Problem set:
• A. According to the passage below, which variable did the partial correlation analyses control for?
• B. Check each statement against the passage and answer yes or no, quoting the deciding words. (i) The attenuation correction used test–retest reliabilities; (ii) the correction lowered the coefficient for the pooled data; (iii) the study was powered for a correlation of r = 0.35.
── Passage
Third, we explored the possibility that the small numerical correlations are residuals which might arise from the fact that offloading behavior in both tasks is related to short-term memory capacity. We therefore ran partial correlation analyses (Kim, 2015) which controlled for Corsi capacity. In these analyses, we observed reduced correlations between the offloading measures in both tasks for the first session, r_P (51) = 0.11, p = 0.424, the second session, r_P (48) = 0.15, p = 0.292, as well as the pooled data, r_P (45) = 0.16, p = 0.280. Given the very small numerical correlation values, these analyses again do not provide any evidence that we missed small correlations due to a lack of power.

Fourth and finally, because we could not take the reliability of our tasks into account when designing the study, we ran attenuation corrections in order to estimate the magnitude of the correlation coefficients that we would have observed if the tasks were perfectly reliable. Applying this correction (we used test–retest reliabilities as the most conservative estimate for reliability) showed that the correlation coefficients would increase from r_P = 0.17 to r_P = 0.22 in the first session, from r_P = 0.19 to r_P = 0.24 the second session, and from r_P = 0.20 to r_P = 0.25 with pooled data. The attenuation correction therefore shows that even if our tasks would have been perfectly reliable, the observed correlations still would have been substantially below the value of r = 0.35 for which we have powered our present study as we considered correlations of this magnitude to be relevant for the question whether offloading behavior reflects a stable tendency in individual difference across different tasks.
────
── Available data
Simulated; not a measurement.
{"formula": "SrPd2In5", "space_group": "Immm", "property": "electron–phonon coupling and superconductivity", "method": {"name": "Harmonic phonons and their coupling to the electrons by linear response in r²SCAN, without spin–orbit coupling, and then the isotropic Eliashberg equations, with an assumed μ* of 0.13, the conventional value (arXiv:cond-mat/9604124), which we take at the phonons' root mean square energy", "program": "dft", "known_error": "In our tests on 39 superconductors it gave 0.3 to 5.5 times the measured transition temperature, and typically 1.3 times, on 20 its λ was typically 1.5 times the value inferred from experiment, and a few metals that hardly superconduct, or don't, got transitions of up to 12 K."}, "notes": ["The mesh of phonons stands for a supercell 12 Å wide. The electrons' smearing of 0.4 eV, with which the phonons were calculated, can hide a weak charge-density wave. For the sums over the Fermi surface, the phonons and their coupling were interpolated onto a much denser mesh.", "With an eighth of the points on the mesh for the Fermi surface, λ comes out within 1%. The full mesh's density of states is within 3% of the converged one. The phonons' own mesh wasn't refined. At q = (0, 0.5, 0.5) and q = (0.5, 0.5, 0) in the reciprocal axes of the cell that is given, where a distortion would double the primitive cell, the phonons are merely interpolated, so an instability there could be missed.", "A transition temperature of zero means that none was found down to 0.1 K."], "values": {"electron_phonon_coupling_lambda": 0.31, "lambda_by_the_element_that_moves": {"Sr": 0.04, "Pd": 0.07, "In": 0.2}, "three_lowest_branches_share_of_lambda_percent": 24, "most_strongly_coupled_share_of_the_zone_that_gives_half_of_lambda_percent": 45, "superconducting_temperature_K": 0.0, "superconducting_temperature_at_other_mu_star_K": {"0.10": 0, "0.16": 0}, "superconducting_temperature_anisotropic_K": 0.0, "sommerfeld_coefficient_with_phonon_enhancement_mJ_per_K2_per_mol_of_formula_units": 7.0, "states_of_both_spins_at_fermi_level_per_eV_per_atom": 0.28, "plasma_energy_eV": 4.8, "root_mean_square_fermi_speed_1e6_m_per_s": 0.86, "coupling_weighted_logarithmic_mean_phonon_energy_meV": 9.2, "coupling_weighted_root_mean_square_phonon_energy_meV": 11, "lambda_times_mean_square_phonon_energy_meV2": 39, "phonon_energy_below_which_half_of_lambda_lies_meV": 9.3, "highest_phonon_energy_meV": 27}, "structure": {"cell": {"a": 4.378, "b": 7.995, "c": 10.796}, "sites": [["Sr", "2a", 0, 0, 0], ["Pd", "4j", 0.5, 0, 0.2569], ["In", "2d", 0.5, 0, 0.5], ["In", "8l", 0, 0.1944, 0.3478]], "relaxed_in": "r²SCAN", "starting_structure": "a calculated one from the Alexandria database"}, "ground_state": {"method": "r²SCAN", "program": "dft", "energy_above_hull_meV_per_atom": 23, "magnetic_order": "none"}, "run_times": {"this_property": ["r²SCAN single point, 2 runs (8 atoms): 5 s (72 k-points) and 13 s (540 k-points) on 4 vCPUs (AMD EPYC).", "r²SCAN relaxation (8 atoms, 288 k-points, 2 steps): 7 s on 16 vCPUs (Intel Xeon).", "r²SCAN DFPT electron–phonon coupling with its ground state, Boltzmann resistivity and Eliashberg equations (8 atoms, 432 k-points, 16-point q-mesh, 8,192-point fine k- and q-mesh): 72 min on 60 vCPUs (Intel Xeon).", "Together these used 73 vCPU-hours."]}}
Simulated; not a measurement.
{"formula": "La2ZnSb", "space_group": "Amm2", "property": "plasma frequency and Fermi velocity", "method": {"name": "r²SCAN+rVV10", "program": "The DFT code and BoltzTraP2 26.3.1", "known_error": "In our tests on 28 metals, its plasma frequencies missed the measured ones by 13% in the median and were mostly too high, most of all in the magnets Fe and FeSn, at 1.7 and 2.6 times the measured."}, "notes": ["BoltzTraP2 interpolated the bands from 168 irreducible k-points. The sums over the Fermi surface are at 300 K, without spin–orbit coupling. The plasma frequency is Drude's, unscreened. All electrons are taken to have one mean free path λ, which isn't calculated. Correlations that make electrons heavier are left out.", "These are the figures of the magnetic order that is given, and can change much with that order.", "The remaining notes are on the crystal's structure and ground state.", "r²SCAN+rVV10 can give a metal moments that are too large, or that the real one lacks, and can choose the wrong order."], "values": {"plasma_frequency_eV": 2.2, "rms_fermi_velocity_1e5_m_per_s": 2.63, "resistivity_times_mean_free_path_1e-16_ohm_m2": 30.0, "lowest_plasma_frequency_eV": 1.44, "highest_plasma_frequency_eV": 3.14, "resistivity_times_mean_free_path_along_best_axis_1e-16_ohm_m2": 16.4, "resistivity_times_mean_free_path_along_worst_axis_1e-16_ohm_m2": 63.4}, "structure": {"cell": {"a": 4.35, "b": 4.566, "c": 11.868}, "sites": [["La", "2a", 0, 0, 0], ["La", "2b", 0.5, 0, 0.2908], ["Zn", "2a", 0, 0, 0.7306], ["Sb", "2b", 0.5, 0, 0.5771]], "relaxed_in": "r²SCAN+rVV10", "starting_structure": "a calculated one from the Alexandria database"}, "ground_state": {"method": "r²SCAN+rVV10", "program": "dft", "energy_above_hull_meV_per_atom": 80, "magnetic_order": "antiferromagnetic"}, "notes_on_the_results": {"notes": ["The plasma frequency is 3.14 eV along a, 1.63 along c and 1.44 along b, with a root mean square of 2.20. On their own k-mesh, these sums have 0.80 states per eV and atom at the Fermi level.", "The resistivity times λ is 16.4 × 10⁻¹⁶ Ω m² along a, 43.2 along c and 63.4 along b, with a harmonic mean of 30.0."]}, "run_times": {"this_property": ["r²SCAN+rVV10 single point with band energies, 3 runs (8 atoms, 880 k-points, spin-polarised): from 31 s (bands at 72 k-points) to 54 s (bands at 320 k-points) on 16 vCPUs (AMD EPYC), summing to 2.0 min.", "BoltzTraP2, band interpolation and Boltzmann transport, 2 runs (8 atoms, 10 bands): 4 s (72 irreducible k-points) and 4 s (168 irreducible k-points) on 4 vCPUs (AMD EPYC).", "Together these used 33 vCPU-minutes."]}}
────
Expected responses:
• A. Corsi capacity.

• B.
(i) Yes: "we used test–retest reliabilities as the most conservative estimate for reliability".
(ii) No: the coefficient "would increase", going "from r_P = 0.20 to r_P = 0.25 with pooled data".
(iii) Yes: "the value of r = 0.35 for which we have powered our present study".